Despite disagreeing with activist courts and a system where nine judges presume themselves smarter than 37 million California voters, I agree with the decision. My view is that gay marriage is another area in which government inserts itself and need not. I am all for more liberties and less government, so I view this as a non-issue.
Basically the whole gay marriage thing, for the lefties who push it, is all about the gesture. The first lesbian couples married during the last “in your face” go around when passed in Massachusetts divorced quickly, dividing their Indigo Girls CD collection and claiming irreconcilable similarities. Moreover, gay marriage will present us will a whole new set of problems. First, when they drive somewhere, who gripes and who drives the car and does not ask for directions when lost?
Gay marriage is a sticky wicket for even Democrats like Hillary Clinton, who was criticized by a leading gay rights group as “a disappointment on same-sex marriages.” Bill Clinton chimed in saying she ain’t so great on opposite-sex marriage either.
The right-wingers who ran Bush/Cheney’s attempt to federally ban same-sex marriage hid their religious agenda in the Constitution. If it were up to them, gays could not even be wedding-planners.
Being “strict Constitutionalists” made it hard for the neo-cons to argue this. Apparently, according to them, our founders, who wore wigs and satin Capri pants, wanted to keep gay sex as casual and with as many partners as possible. Unable to point it out in the Constitution, especially with all that “Life, liberty and the pursuit of happiness” stuff in there, they turned to “sanctity of marriage” argument.
Like the Obama “change” slogan, I think that is code for something. Conspiracy theorists think that it was an attempt by Dick Cheney not to have to pay for his gay daughter’s wedding.

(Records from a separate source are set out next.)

First-principles data

| Crystal | Symmetry | Case | Functional | Remark | Result |
|---|---|---|---|---|---|
| cubic Cr3Si | Pm-3n | substitutional indium impurity at the chromium site, 1 out of 24 | PBEsol | - | DOS near EF (about ±0.4 eV) 0.741 states/eV per atom |
| orthorhombic Ba2Ga3GeZn4 | C222 | substitutional mercury impurity at the gallium site (5-fold site), 1 out of 9 | TM | doubtful: it includes the strain energy of another functional's geometry | ΔE_sub 0.13 eV |
| tetragonal AgAl2Ni | P4/mmm | - | MACE-MPA-0 (machine-learned potential) | - | K0 109 GPa |
| Mn2HfWO8 | Cmmm | - | HSE06 | not the ground state | volume 11.5 Å³ per atom |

Calculated properties

formula	space group	case	method	remark	top optical phonon [cm-1]	measured
CoPtAl2 intermetallic	P4/mmm	-	SevenNet-0 (machine-learned potential)	without LO-TO splitting	347	-
lead calcium titanium oxide PbCaTi2O6	R3m	-	MACE-MPA-0 (machine-learned potential)	without LO-TO splitting	811	-
anti-Ruddlesden-Popper Sr4Sb2O	I4/mmm	-	RPBE	without LO-TO splitting	281	-
epsilon-CoSi	-	-	AM05	without LO-TO splitting	455	highest zone-centre phonon = 420 cm⁻¹ (single crystal, infrared reflectivity)
ZrTi3Si4	Pm	-	PET-OMat-S (machine-learned potential)	without LO-TO splitting	427	-
lanthanum boride LaB6	Pm-3m	-	r2SCAN	without LO-TO splitting	1257	highest zone-centre phonon = 1258 cm⁻¹ (single crystal, A1g mode, highest of the Raman-active modes, Raman scattering)
calcite-type ScBO3	R-3c	at p = 3 GPa	PBE	without LO-TO splitting	1205	-
nickel antimonide NiSb2	Pnnm	under biaxial strain of -1.6% in the (010) plane	r2SCAN	without LO-TO splitting	246	-
scandium lead niobium oxide ScPb2NbO6	P4/mmm	-	PBEsol	without LO-TO splitting	744	-
LaTe3	-	sheet	PBEsol	without LO-TO splitting	188	-
potassium scandium titanium oxide KScTi2O6	Amm2	-	MACE-MPA-0 (machine-learned potential)	without LO-TO splitting	789	-
Cd2SeTe	P3m1	+3% biaxial strain in the (0001) plane	PBEsol	without LO-TO splitting	172	-
sodium copper sulfide NaCuS	P4/nmm	biaxially strained by +3% in the (001) plane, cell otherwise fixed	PBEsol	without LO-TO splitting	252	-
zincblende InN	-	under biaxial strain of -2.4% in the (001) plane	PBE+D3(BJ)	without LO-TO splitting	478	InN (F-43m): highest zone-centre phonon = 457 cm⁻¹ (film, Raman scattering)
hcp Sn	P6_3/mmc	at p = 4.5 GPa	GFN1-xTB (tight binding)	without LO-TO splitting	245	Sn (β-Sn, I41/amd): highest zone-centre phonon = 126.6 cm⁻¹ (Γ5 mode, zero-pressure value of fit to pressure data, Raman spectroscopy)
alpha-BeSO4	-	-	MACE-MPA-0 (machine-learned potential)	without LO-TO splitting	1066	-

As I have said in the past, if the religious right really wants to slow down gay sex, the best way is to let them marry. And if the gays start losing half their stuff and a house in divorce, they may rethink their demands.
What I do not understand about those who are religious and are adamant about gays not marrying is the following: if God made everyone, then how can you spend your time condemning gays because He made them? Do you really think they choose to be gay? How can you not think they are born that way? Have you ever seen Richard Simmons? He just did not develop overnight, nor did he catch gay one day.
While I am no fan of the mechanics of gay male relationships (I hold an entirely double-standard when it comes to hot lesbians) as a person who values liberty and personal responsibility, I will not spend my time persecuting consenting adults. It is a waste of my time on earth.
And if your hate of gays is religion-based, then you need to examine the part of the Constitution that gives you your rights to pursue your beliefs. You are free to choose your religion. You are free to practice it as you see fit as long as it does not harm others.
What is not sensible is for any one group to codify its particular religious beliefs into law. It is certainly the right for a church to forbid such gay activity in the church (or in the case of the Catholic Church to make them priests), but it is not its right to impose its interpretation of the Bible as civil law.
Liberals have to stop trying to legislate from the bench. Conservatives, who used to be about liberty and individual responsibility until they lost their way, have to put their personal and religious feelings aside. Back when the GOP appealed to me, it was for less government intrusion and more freedom. Both parties need to rethink what they have become.